What you should do
Check the three statements below against the text comparing the cube root of 2 with the square root of 3. For each one, answer yes if it agrees with that text or no if it does not, and quote the deciding words exactly.
1. The least common multiple of the two denominators is 5.
2. The two expressions are raised to the same power when their bases are compared.
3. The cube root of 2 is the greater of the two numbers.

Text under study
==============================

Which is greater `root3(2)` or `sqrt(3)`?

To determine which is greater between the cube root of 2 (denoted as \( \sqrt[3]{2} \)) and the square root of 3 (denoted as \( \sqrt{3} \)), we can follow these steps: ### Step 1: Express the roots in terms of exponents The cube root of 2 can be expressed as: \[ \sqrt[3]{2} = 2^{1/3} \] And the square root of 3 can be expressed as: \[ \sqrt{3} = 3^{1/2} \] ### Step 2: Find a common exponent To compare \( 2^{1/3} \) and \( 3^{1/2} \), we can convert them to have a common exponent. The least common multiple (LCM) of the denominators (3 and 2) is 6. Therefore, we can rewrite both expressions with an exponent of \( \frac{1}{6} \). For \( 2^{1/3} \): \[ 2^{1/3} = 2^{2/6} = (2^2)^{1/6} = 4^{1/6} \] For \( 3^{1/2} \): \[ 3^{1/2} = 3^{3/6} = (3^3)^{1/6} = 27^{1/6} \] ### Step 3: Compare the bases Now we have: \[ \sqrt[3]{2} = 4^{1/6} \quad \text{and} \quad \sqrt{3} = 27^{1/6} \] Since both expressions are raised to the same power \( \frac{1}{6} \), we can compare the bases: - \( 4 \) (from \( 4^{1/6} \)) - \( 27 \) (from \( 27^{1/6} \)) Since \( 27 > 4 \), it follows that: \[ 27^{1/6} > 4^{1/6} \] ### Conclusion Thus, we conclude that: \[ \sqrt{3} > \sqrt[3]{2} \] ### Final Answer The square root of 3 is greater than the cube root of 2. ---

==============================

Dataset content
H 8.55 5.26 6
H -2.251 8.573 6
H 6.859 8.958 6
H 1.971 9.058 6
H 4.546 1.866 6.36
H -0.657 2.727 6.36
H 9.269 3.005 6.359
H -2.033 5.664 6.36
H 5.922 6.525 6.36
H 2.689 6.803 6.359
H 4.546 9.463 6.36
H -0.657 10.323 6.36
H -3.89 10.602 6.359
N 8.772 0 7.197
Si 10.487 0.212 7.197
Si 7.731 1.379 7.197
Si 1.52 2.207 7.197
N -0.203 2.392 7.197
N 4.609 2.426 7.197
N 8.752 2.779 7.197
N 2.193 3.798 7.197
Si 3.908 4.011 7.197
Si 1.152 5.177 7.197
Si 8.099 6.006 7.197
N -1.97 6.225 7.197
N 6.376 6.191 7.197
N 2.173 6.577 7.197
N -4.386 7.597 7.197
Si -2.672 7.809 7.197
Si 7.731 8.975 7.197
Si 1.52 9.804 7.197
N -0.203 9.989 7.197
N 4.609 10.023 7.197
N -4.406 10.375 7.197
N 4.386 0 8.649
N 10.985 1.02 8.649
N 1.97 1.372 8.649
N 6.783 1.406 8.649
Si 5.059 1.591 8.649
Si -1.152 2.42 8.649
Si 9.251 3.586 8.649
N -2.193 3.799 8.649
N 4.406 4.818 8.649
N 0.203 5.205 8.649
N 8.549 5.171 8.649
Si -1.52 5.389 8.649
Si 5.427 6.218 8.649
Si 2.672 7.384 8.649
N 4.386 7.597 8.649
N -2.173 8.617 8.649
N 1.97 8.969 8.649
N 6.782 9.003 8.649
Si 5.059 9.188 8.649
Si -1.152 10.017 8.649
Si -3.908 11.183 8.649
Si 10.488 0.2 10.093
Si 7.735 1.387 10.098
Si 1.505 2.206 10.104
N -0.221 2.39 10.099
N 4.609 2.41 10.091
N 8.762 2.789 10.098
N 2.189 3.798 10.128
Si 3.909 3.997 10.1
Si 1.16 5.19 10.104
Si 8.086 6.01 10.1
N -1.96 6.213 10.094
N 6.359 6.186 10.096
N 2.18 6.593 10.099
N -4.384 7.598 10.122
Si -2.664 7.799 10.102
Si 7.742 8.987 10.099
Si 1.504 9.801 10.107
N -0.221 9.986 10.099
N 4.619 10.012 10.09
N -4.399 10.391 10.095
N 2.192 11.394 10.123
N 10.976 1.013 11.548
N 6.785 1.416 11.541
Si 9.253 3.612 11.548
N 6.799 9.005 11.55
Si 5.084 9.173 11.54
N 1.942 1.375 11.562
Si 5.066 1.583 11.551
Si -1.165 2.41 11.561
N -2.188 3.805 11.648
N 4.401 4.797 11.556
N 0.218 5.218 11.559
N 8.544 5.187 11.554
Si -1.5 5.391 11.555
Si 5.41 6.198 11.555
Si 2.661 7.406 11.565
N -2.171 8.597 11.558
N 1.956 8.98 11.563
Si -1.159 9.999 11.567
Si -3.916 11.198 11.56
N 4.385 7.592 11.651
N -2.195 11.389 11.654
N 4.548 2.448 12.93
N 8.735 2.743 12.922
N 6.417 6.199 12.938
N -2.013 6.255 12.938
N 4.586 10.053 12.912
N -4.417 10.323 12.94
Si 10.448 0.197 12.972
Si 7.698 1.388 13.009
Si 1.52 2.201 13.03
N -0.185 2.388 12.963
Si 3.881 4.018 13.017
Si 1.138 5.17 13.028
Si 8.112 6.013 13.014
N 2.163 6.539 12.954
Si -2.682 7.827 13.024
Si 7.717 8.959 13.022
Si 1.543 9.803 13.049
N -0.158 9.988 12.956
N 8.747 0.028 13.133
N 2.174 3.795 13.18
N -4.386 7.596 13.177
H 4.142 1.813 13.617
H 2.918 6.486 13.638
H 6.083 6.883 13.617
H 4.188 9.421 13.604
H -3.667 10.287 13.63
H -0.517 3.063 13.651
H -2.35 5.615 13.651
H -0.502 10.649 13.652
H 9.136 3.116 13.772
N 6.735 1.335 14.425
N 2.091 1.378 14.437
N 4.314 4.918 14.422
N 0.136 5.095 14.441
N -2.252 8.718 14.436
N 6.735 8.852 14.43
H 6.032 2.049 14.544
N 8.616 5.173 14.457
N 2.179 9.2 14.512
H 1.784 0.428 14.589
N 10.864 0.748 14.588
H 5.284 5.148 14.574
H -0.464 5.892 14.605
H -1.276 8.913 14.605
H 11.869 0.793 14.74
H 2.065 8.208 14.684
H 6.041 9.54 14.684
H 10.498 1.673 14.79
H 8.017 4.417 14.762
H 8.769 5.801 15.236
H 7.206 8.495 15.249
H 7.297 1.201 15.264
H 2.061 1.918 15.29
H 3.852 4.651 15.279
H 0.657 4.874 15.28
H -2.728 8.453 15.286
H 4.601 7.517 15.585
H 0.678 8.059 16.118
Hf 2.839 10.487 16.054
H 10.297 2.152 16.558
H 8.754 2.988 16.676
C 4.453 7.49 16.666
N 4.677 9.968 16.83
N 8.655 0.889 16.88
H 3.38 7.482 16.868
H 6.571 10.926 16.926
H 4.882 6.559 17.043
H -1.049 9.565 17.043
H 11.755 0.612 17.082
C 9.346 2.15 17.095
C 0.726 8.32 17.178
H 6.214 8.6 17.184
H 6.746 0.082 17.253
H 6.811 1.851 17.31
C 5.123 8.679 17.33
C 5.549 11.012 17.335
N 1.744 9.334 17.367
H -1.371 7.885 17.5
C 7.362 0.926 17.555
C -0.679 8.722 17.631
H 1.014 7.402 17.723
H 4.977 8.626 18.423
H 5.639 10.971 18.432
H 7.451 0.891 18.648
C 9.66 2.47 18.558
H 10.266 3.376 18.625
H -0.704 9.007 18.684
C 2.07 9.493 18.775
H 2.885 10.21 18.903
H 10.217 1.647 19.013
H 8.756 2.632 19.145
H 2.391 8.537 19.22
H 1.224 9.86 19.372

==============================

Written answer
1. No: "The least common multiple (LCM) of the denominators (3 and 2) is 6."
2. Yes: "both expressions are raised to the same power"
3. No: "The square root of 3 is greater than the cube root of 2."